Affiliation:
1. Institute of Geological Sciences and Oeschger Centre for Climate Change Research University of Bern Baltzerstr. 1+3 Bern 3012 Switzerland
2. EDYTEM, Université Savoie Mont‐Blanc, CNRS 5 bd de la mer Caspienne Le Bourget du Lac 73376 France
3. Department of Earth Sciences/Institut Des Sciences de L’Environnement (ISE) University of Geneva Rue des Maraîchers 13 Geneva 1205 Switzerland
Abstract
ABSTRACTRiver regulations have resulted in changes in the hydrology and particle budgets of fluvial systems. Since the 19th century, many rivers have been significantly modified to control flood hazards, to gain land from swamp areas for agricultural purposes, and to stabilize river‐levels and lake‐levels to facilitate navigation. These dramatic changes of the river courses have impacted the sediment budgets and grain‐size dissemination along them as well as the sediment distribution at the delta mouths in the downstream lakes, which could lead to slope instabilities. Deposits of such catastrophic lacustrine mass movements caused by delta collapses have been, for instance, observed in Lake Brienz (Switzerland), where relatively thick (0.5 to 1.3 m) and voluminous (>1 million m3) megaturbidites are stacked in the deep basin witnessing these processes. This study uses sediment cores and seismic data to reconstruct the megaturbidites' history in Lake Brienz. Data reveal that mass‐movement deposits, originating from the Aare Delta, one of the two main inflows, have mean ages of 1853, 1905, 1942 and 1996 ce and that they were unprecedented in, at least, half a millennium. The fact that the numbers of floods and earthquakes have not changed radically over this time period implies that human impact is the most likely explanation for these failure events.

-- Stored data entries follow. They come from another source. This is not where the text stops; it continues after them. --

Estimates, from a fitted model

Columns: ML-estimated Debye temperature [K]; ML-estimated T_m [K]; ML-estimated bulk modulus [GPa]; ML-estimated hardness [GPa]; ML-estimated enthalpy of formation ΔH_f [eV/atom]
MnFeSb₃ is 249 1000 58 3.06 -0.15
SiAlPt₂ is 303 1500 198 7.2 -0.82
NdSb0.54Te1.46 is 216 1700 60 1.87 -1.38
Mg₃Pr₂Al₁₈ is 415 1200 72 3.61 -0.21
NiBiSeO is 208 1100 81 2.30 -0.72
Sr2Ba3As2O2 is 220 1700 47.2 3.11 -1.99
Cs₅Au₃O₂ is 107 830 18.5 1.04 -0.84
ZnVMgP₂O₉ is 491 1400 86 7.1 -2.56
InCu₂Bi₂Se₂O₄ (I4/mmm) is 224 1200 64 2.48 -1.02
Fe₂.₆₄Ge₀.₉₅Si₀.₀₅Te₂ is 220 1100 44.1 3.24 -0.16
Si₀.₆Fe₀.₄ is 704 1500 177 11.8 -0.34
W₅PB₂ is 405 2600 333 19.1 -0.27
Ti₃In₀.₅₂Ga₀.₄₈ is 393 1700 110 6.2 -0.26
Dy2Ni7B3 (P6/mmm) is 430 1600 170 8.7 -0.52
PrGe₃Ir is 292 1600 113 3.55 -0.73
Ti₃As (Pm3̄n) is 326 1900 128 9.2 -0.70
CeV₂Zn₄O₁₁ is 399 1400 107 6.0 -2.38
Na₀.₈K₀.₂ (Im3̄m) is 137 370 5.6 0.118 0.02
Mn(GeTe₂)₂ is 176 810 33.3 1.47 -0.26
Ni₂TaGe is 231 1600 197 4.83 -0.40
SrPd₂Co₉ is 350 1500 133 4.64 -0.06
Hf₀.₆₆Zr₀.₃₄B₂ is 761 3600 247 19.9 -1.10
AlGeSe₃ is 218 1000 40.8 2.51 -0.69
Gd₀.₉₉Er₀.₀₁VO₄ is 399 2000 125 6.2 -3.16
Approximate values from a learned model (not calculations):

formula; space group; system; theory; remark; result
MnAg7 intermetallic; I4/mmm; (114) facet; an ML model of the study of adsorption in HSE06 (starting from r2SCAN's structures); -; adsorption energy of H by HSE06 0.01 eV
amorphous ZnO-SiO2-Ga2O3 (molar ratio 68.1:22:9.9); -; -; ML-r2SCAN+rVV10; a learned potential made the glass; Young's modulus 87 GPa
Mn2Rh6Ir intermetallic; C2/m; -; ML-r2SCAN meta-GGA; -; plasma frequency 3.31 eV
Na2BeGeAs2; P3m1; Na-site vacancy (VNa), at the allowed chemical potentials that minimize its formation energy; ML-r2SCAN+rVV10 with HSE06 band edges; further charges may be stable; formation energy with Fermi level in mid gap -0.05 eV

Estimates, from a fitted model

Columns: ML-estimated Young's modulus [GPa]; ML-estimated Debye temperature θ_D [K]; ML-estimated highest phonon frequency [cm⁻¹]
EuAu | 52, 150, 106
Zn3Bi2 | 40.1, 160, 181
Gd2CaAl2O7 (I4/mmm) | 266, 590, 747
N4ZrGe2 | 237, 550, 893
BaGeN2 | 112, 340, 823
Cr0.94Pb0.06 | 231, 490, 340
N3In4 (C2/m) | 133, 320, 568
TiW1.44Te1.56O8 | 106, 340, 927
| Crystal | Space group | System | Theory | Remark | Formation energy with Fermi level in mid gap [eV] |
|---|---|---|---|---|---|
| Mg3MoN4 | Pmn21 | interstitial Co, in the growth that favours it most | ML-r²SCAN with HSE06 band edges | further charges may be stable | 3.37 |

Therefore, the recurrent delta collapses are attributed to the focused sediment accumulation at the front of the channelized inflow in the proximal delta region, caused by the modification of the Aare River through its straightening and channelization during the late 19th century. These findings indicate that river regulation can affect delta sedimentation, leading to autocyclic delta collapses. Those collapses, in turn, can potentially generate tsunami waves, representing an additional natural hazard for shoreline communities.